The absolute necessity of eating your own dog food is anything but limited to software. If you design cars for a living and are not planning to drive your own creation when it comes off the line, how can you attend to every nuance and detail that sets apart your vehicle from the vast number of choices already available for sale? If your team designs a new line of workplace apparel intended to be marketed as more comfortable, durable, and stylish than everything else already hanging on the rack, will you not be planning to wear what you have produced proudly at least a few days each week out of pure joy? When you have the privilege to be creative and innovative in your occupation, you are quickly humbled by the fact that an idea for a new product or service however inspired and brilliant is in fact almost worthless. Customers seldom buy or become loyal to the ideas you pitch. Until a concept is executed expertly and embraced by those who will champion it, it really is just a first draft—perhaps filled with promise, but nonetheless in need of refinement, iteration, and polish. There is a long and winding road from pitch to product, and all along the way details have to be vetted first by those who most love the work, the creators.
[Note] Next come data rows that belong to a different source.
Calculated properties

We ran DFT-LDA on the (010) surface of Mg2ScSn3 (space group Cmmm) (21.4 Å film) and found that its vacuum work function is 3.99 eV.

We ran MS-PBEl on a Zr dopant on an Y site (Zr_{Y}) (20-fold site) in Y3Ag2Al7 (space group No. 166) (16.7% Zr substitution) and found that its mean density of states in a window of roughly ±0.4 eV centred on E_F is 0.338 states/eV per atom.

We ran r²SCAN+D3(BJ)-ATM on the MgY2Au(110) surface (space group No. 123) (5.2 Å slab) and found that its E_surf is 1.21 J/m^2.

We ran r²SCAN+rVV10 on the Pd3Ni3Ge2Si(10-10) surface (space group No. 189) (5.4 Å slab) (remark: doubtful: it includes the strain energy of another functional's geometry) and found that its E_surf is 1.87 J/m^2.

When a neutral missing Ag atom (V_{Ag}) (14-fold site) in Mg3Ag4Al (space group No. 166) (32-site supercell, all Δμ = 0 relative to the elemental phases) is calculated with PET-MAD-S 1.6 (machine-learned potential), the ΔE_f is 0.67 eV.

When Hf2ZrSe4Te2 (space group No. 8) is calculated with PET-OMAD-S (machine-learned potential) (remark: doubtful: it includes the strain energy of another functional's geometry), the formation energy is -1.16 eV/atom.

When Ta substituting for Zr (next to 1 B and 5 N) in Zr5BN4 (space group I4/m) (1 in 15) is calculated with r2SCAN meta-GGA, the mean density of states in a window of roughly ±0.4 eV centred on E_F is 0.283 states/eV per atom.

We ran HSE06 hybrid DFT on the Pb3Sn2S4Se(100) surface (space group No. 107) (8.3 Å slab) and found that its IP is 4.56 eV.

We ran DFT-LDA on MgNi3 (space group No. 115) and found that its mean density of states in a window of roughly ±0.4 eV centred on E_F is 1.172 states/eV per atom.

When Mn substituting for In (6-fold site) in brownmillerite Sr2In2O5 (space group Ima2) (1 in 8) is calculated with DFT (PBEsol), the total magnetic moment per cell is 4 μ_B and the maximum atom-resolved spin moment is 3.212 μ_B.

We ran r2SCAN meta-GGA on the HfTiN2(11-20) surface (space group No. 194) (6.1 Å slab) and found that its E_surf is 2.72 J/m^2.

When the SnGeTe2(010) surface (space group No. 8) (6.4 Å slab) is calculated with HISS (remark: doubtful: it includes the strain energy of another functional's geometry), the E_surf is 0.33 J/m^2.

Apple long ago coined this notion as Evangelism, and no Apple Evangelist in his or her right mind would try to get you excited about a product they weren’t already using themselves. To be fair, Evangelism is a beginning, not an end, after which customer feedback must become part of the process, but if our goal in social marketing is to engage our community in a supportive and seamless dialogue, then we owe it to them to initiate the dialogue with honesty, commitment, and passion. There will always be pain to share in early releases, but the more defects we extract ahead of release because we already know they are there, the more our customers can trust us to take them seriously in allowing our own needs to be met before we presume to address theirs.

Design is not cynical; its true elegance is purely self-reflective because form and function are easily evaluated in day-to-day use. If something is good enough for your dog, it might be good enough for someone else’s dog. Now imagine if you ensured it was good enough for you before you topped off the can. That would be some seriously tasty dog food. Go on, take a byte.